We have recently completed a new performance benchmark which demonstrates that MigratoryData WebSocket Server is able to handle 12 million concurrent users from a single server Dell PowerEdge R610 while pushing a substantial amount of live data (1.015 gigabit per second). This benchmark scenario shows that MigratoryData WebSocket Server is ideal for infrastructures delivering real-time data to a huge number of users, especially for mobile push notifications infrastructures that are typically demanded by telecom customers with tens of millions users.

Benchmark Results

In this benchmark scenario, MigratoryData scales up to 12 million concurrent users from a single Dell PowerEdge R610 server while pushing up to 1.015 Gbps live data (each user receives a 512-byte message every minute). The CPU utilization diagram below shows that MigratoryData WebSocket Server scales linearly with the hardware.

**PROBLEM TO WORK ON**. According to the MigratoryData benchmark text, what size of message does each user receive every minute? Please answer in a few words.

**DATA RECORDS**.

Calculated properties

r2SCAN+rVV10 predicts that the reaction SiH3CH3(g) + H* → SiH2CH3* + H2(g) (exchange with a surface group; the two bonds swap partners) at a surface Ge atom next to Ge on (2×1) phase of H-capped Si(001) (2.36 nm² surface cell) has a d(Si–Ge) of the new bond in the product of 2.38 Å.
ωB97X-D3(BJ) predicts that gaseous SiBr4 (name: silicon tetrabromide) has a Hirshfeld charge of the silicon atom of 0.25 e and a Hirshfeld atomic charge of each Br of -0.06 e.
RPBE//rev-vdW-DF2 gives PH3* → PH2* + H* on Al/Co-terminated CoAl(110) (remark: not checked against measurements) a reaction energy at infinite separation of the adsorbed species of -0.97 eV.
RPBE ΔSCF on r2SCAN+rVV10 geometries predicts that an N atom (in H3N2; bonded to 2 H and N, and to Ir of the surface) of the adsorbed product of the step N2H4 → NHNH2* + H* (N2H4 dissociates at a bond to H) on clean Ir(111) surface (coverage = 0.98/nm2) (remark: not checked against measurements; the product may have lower forms) has a N 1s core-level shift relative to N bonded to 2 H and one N in gas-phase N2H4 after adding the work function of the adsorbate-free surface of 0.20 eV.
r2SCAN + SOC + Boltzmann transport with a constant mean free path gives CaGa2 (P63/mmc) (r2SCAN structure) (remark: the same calculation in r2SCAN missed its lab check; the mean Hall coefficient's sign depends on the scattering that is assumed) an initial slope dρ_H/dB of the ordinary Hall resistivity for B ∥ a at 295 K (negative if electron-like) of -0.802 ×10⁻¹⁰ m³/C, a low-field ordinary Hall coefficient RH at 295 K for B ∥ c of -18.7 ×10⁻¹⁰ m³/C and an ordinary Hall coefficient R0 in the weak-field limit at 295 K, averaged over directions (negative for electron-like carriers) of -6.77 ×10⁻¹⁰ m³/C.
CCSD(T)//ωB97X-D3(BJ) predicts that dissociative electron capture by gaseous SnClBr to give SnCl + Br⁻ (remark: not checked against measurements) has a reaction threshold energy from thermochemistry at 0 K of 0.07 eV.
r2SCAN on r2SCAN+rVV10 geometries predicts that one triplet O2 molecule in H12Si108 model of a-Si:H with 10% H (at the minimum-energy site of one simulation cell, centre 2.67 Å from the closest atom of the guest-free glass, closest contact O···H = 2.56 Å) (remark: not checked against measurements; a learned potential made the glass; the search can miss sites where the gas takes an electron or reacts; for the intact gas, which may also react with the glass) has an incorporation energy E_inc (free-gas reference, negative means bound) of -0.11 eV.
r2SCAN on r2SCAN+rVV10 geometries gives a surface Ru atom (bonded to 9 Ru, and to C of the adsorbate; 0.1 Å above the adsorbate-free surface's top heavy atom; one of 2 alike) beside intact adsorbed benzotriazole on clean Ru(0001) surface (coverage = 0.99/nm2) a net Bader charge of the ruthenium atom in the ground state of 0.07 e, a q_Bader(Ru) with the core hole (hole charge included) of -0.23 e and an initial-state Ru 3d5/2 CLS range over like atoms (max − min) of 0.07 eV.
r2SCAN+rVV10 gives the reaction N-[C3H7Cl2Si]* + HfCl4 → N-HfCl3* + [C3H7Cl2Si]Cl at a full inhibitor layer of trichloro(propyl)silane (bound by Si(nPr)Cl3 + H* → SiC3H7Cl2* + HCl; 2.6 per nm²), less one molecule per cell, on a-Si3N4 with 4.3 NH2/nm² and 4.3 NH/nm² (1.16 nm² surface unit cell) (remark: not checked against measurements; an unconfirmed saddle; its edge-sharing tetrahedra may be unusually reactive; one patch of a glass that a learned potential made; the slab has a lower form) an energy of the transition state with respect to the separated reactants of 0.96 eV and an activation energy from the adsorbed state of 1.50 eV.
rev-vdW-DF2 gives the surface reaction AlHI* → AlI* + H* on the Al-terminated γ-TiAl(110) surface (remark: this method missed its lab check; no saddle, as the path falls straight to the products) a proposed-path barrier height above the adsorbed initial state of 0.07 eV.
r2SCAN+rVV10 predicts that ZrO2 in the tetragonal P42/nmc phase with 6.25% lanthanum and 6.25% niobium substitution on the cation sublattice (stress-free, Zr28La2Nb2O64 SQS supercell, one configuration) (remark: not checked against measurements) has a VRH bulk modulus of 187 GPa and an isotropic aggregate shear modulus, (GV + GR)/2 of 59 GPa.
r2SCAN predicts that a Zn atom (bonded to 4 O; 2.95 Å from the defect) at an O vacancy (charge 0; the missing O was bonded to 1 Ga and 2 Zn; nearest metals Ga at 1.6 Å, Zn at 1.7 Å, Zn at 2.1 Å, Zn at 2.9 Å and Ga at 3.0 Å) in low-density a-InGaZnO4 (ρ = 5.24 g/cm³) (remark: such values missed their lab check; a learned potential made the glass; includes a lasting rearrangement of the glass) has a ⁶⁷Zn quadrupole coupling C_Q (eQV_zz/h) of -15.6 MHz and a ηQ of 0.50.
ωB97M-V/SMD//B3LYP-D4 gives the second transition state in the aqueous oxidation of the Si-Ge bond of SiH2(OH)-GeH3 (a cluster model of SiGe) by peracetic acid (3 further explicit waters, etchant at 1 mol/L, multistep oxidation; at this point: 2 H transfers) a Wiberg bond order (WBO) of the silicon–germanium bond to the leaving group of 0.92, an IAO net charge q(Si) of the central atom of 0.91 e and an IAO charge on the leaving Ge of 0.12 e.
PBE0-D3(BJ)//ωB97X-D3(BJ) predicts that the gas-phase dissociative ionization e⁻ + CMe4 → CH2tBu + H⁺ + 2 e⁻ (parent molecule: neopentane) has a reaction threshold energy from thermochemistry at 0 K of 17.83 eV.
DD-PBE0 on HSE06 geometries predicts that a substitutional Cu impurity at the Hf site in m-hafnia (charge -1, spin 1, about C1 symmetry, nucleus: O with 3 Hf at 2.11 to 2.21 Å and 1 Cu at 2.31 Å, 2.31 Å from the atom with the most spin) (remark: the ground state is unsure) has an isotropic hyperfine interaction with the oxygen-17 nucleus of -11.6 MHz, an electron–nuclear dipolar coupling constant T for ¹⁷O (A∥ = A_iso + 2T) of -5.49 MHz, a CQ(¹⁷O) of -1.34 MHz and a Voronoi spin population of the atom of 0.059 electrons.
ωB97M-V/SMD//B3LYP-D4 predicts that the fourth intermediate in the aqueous cleavage of the Si-N bond of Si(NH2)3-NHSi(CH3)3 (a cluster model of SiCN) by water (helped by H3PO4) (3 further explicit waters, etchant at 1 mol/L, associative path; at this point: adduct) has a Wiberg bond order (WBO) of the silicon–nitrogen bond to the leaving group of 0.71, an IAO net charge q(Si) of the central atom of 1.72 e and an IAO charge on the leaving N of -1.18 e.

## amorphous InGaZnO4, Ga atom (with a share of the trapped electrons; neighbours O at 1.82, 1.87 and 1.94 Å; nearest metal In at 2.57 Å; 2.69 Å from the defect) at an O vacancy holding one H (charge -1; as H on metal; the missing O was bonded to 1 In, 1 Ga and 2 Zn; nearest metals Zn at 1.9 Å, Zn at 2.1 Å, In at 2.7 Å, Ga at 2.7 Å and Zn at 3.1 Å)
HSE06 ΔSCF on r2SCAN geometries results
remark: not checked against measurements; a learned potential made the glass; metals trap two of the electrons, and in HSE06 such forms are almost never as stable as charge +1; without the cell's charged background, about 0.2 eV higher per unit of positive charge
Ga 2p core-level binding energy shift relative to the Ga average in the defect-free film: -0.70 eV

## amorphous multicomponent oxide with In, Ga and Zn cations in a mole ratio of 1:4:1, Ga atom (neighbours O at 1.88, 1.95, 1.96 and 2.21 Å; H at 1.53 Å; nearest metal Ga at 3.05 Å; 1.53 Å from the defect) at an O vacancy holding two H (charge 0; as two H on metals; the missing O was bonded to 1 In and 2 Ga; nearest metals Ga at 2.1 Å, Ga at 2.4 Å, In at 2.5 Å, Ga at 2.9 Å and Ga at 3.3 Å)
HSE06 ΔSCF on r2SCAN geometries results
remark: not checked against measurements; a learned potential made the glass
Ga 2p core-level binding energy shift relative to the Ga average in the defect-free film: -0.57 eV

## GaAs, F-on-As substitution (FAs), charge +2, atom: Ga with 1 F at 2.06 Å and 3 As at 2.42 to 2.49 Å, 2.1 Å from the defect
HSE06 ΔSCF on r2SCAN geometries results
remark: such values missed their lab check, which had only other elements; one k-point can split like atoms by about 0.3 eV
Ga 2p core-level shift relative to the perfect crystal: 1.02 eV

## non-crystalline Ga2O3, Ga atom (with a share of the trapped electrons; neighbours O at 1.90, 1.94, 2.07 and 2.34 Å; nearest metal Ga at 2.46 Å; 1.66 Å from the defect) at an O vacancy (charge 0; the missing O was bonded to 3 Ga; nearest metals Ga at 1.1 Å, Ga at 1.7 Å, Ga at 2.6 Å, Ga at 3.1 Å and Ga at 3.5 Å)
r2SCAN ΔSCF results
remark: not checked against measurements; a learned potential made the glass
Ga 2p core-level binding energy shift relative to the Ga average in the defect-free film: 0.03 eV

## GaN, interstitial H atom paired with the N self-interstitial (H(i)–N(i)), charge 0, atom: Ga with 4 N at 1.86 to 1.94 Å, 2.8 Å from the defect
r2SCAN ΔSCF results
remark: such values missed their lab check, which had only other elements
Ga 2p core-level shift relative to the perfect crystal: -0.28 eV
initial-state term of ΔEB(Ga 2p) (defective minus perfect crystal): -0.24 eV
screening contribution to the Ga 2p binding-energy shift with respect to the pristine crystal: -0.04 eV

## amorphous multicomponent oxide with In, Ga and Zn cations in a mole ratio of 1:1:2, Ga atom (neighbours O at 1.80, 1.84 and 1.86 Å; H at 1.60 Å; nearest metal In at 2.83 Å; 1.6 Å from the defect) at an O vacancy holding one H (charge +1; as H on metal; the missing O was bonded to 2 Ga and 1 Zn; nearest metals Ga at 1.7 Å, Ga at 1.9 Å, Zn at 2.0 Å, In at 3.2 Å and Zn at 3.4 Å)
LAK ΔSCF on r2SCAN geometries results
remark: not checked against measurements; a learned potential made the glass; without the cell's charged background, about 0.2 eV higher per unit of positive charge
Ga 2p core-level binding energy shift relative to the Ga average in the defect-free film: 0.17 eV

## amorphous multicomponent oxide with In, Ga and Zn cations in a mole ratio of 2:2:1, Ga atom (with a share of the trapped electrons; neighbours O at 1.84, 1.92 and 2.02 Å; nearest metal In at 2.64 Å; 3.41 Å from the defect) at interstitial H (charge -1; as a hydroxyl; nearest metals Ga at 2.7 Å, In at 2.7 Å, In at 2.8 Å, In at 2.9 Å and In at 3.1 Å)
HSE06 ΔSCF on r2SCAN geometries results
remark: not checked against measurements; a learned potential made the glass; metals trap two of the electrons, and in HSE06 such forms are almost never as stable as charge +1; without the cell's charged background, about 0.2 eV higher per unit of positive charge
Ga 2p core-level binding energy shift relative to the Ga average in the defect-free film: -0.63 eV

## amorphous Ga-Zn oxide (Ga:Zn = 2:1), Ga atom (with a share of the trapped electrons; neighbours O at 1.81, 1.93 and 1.99 Å; nearest metal Ga at 2.59 Å; 1.4 Å from the defect) at an O vacancy (charge 0; the missing O was bonded to 2 Ga and 2 Zn; nearest metals Ga at 1.4 Å, Ga at 1.6 Å, Zn at 2.1 Å, Zn at 2.6 Å and Ga at 3.4 Å)
HSE06 ΔSCF on r2SCAN geometries results
remark: not checked against measurements; a learned potential made the glass
Ga 2p core-level binding energy shift relative to the Ga average in the defect-free film: -0.38 eV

**SOLUTION TO THIS EXERCISE**. A 512-byte message.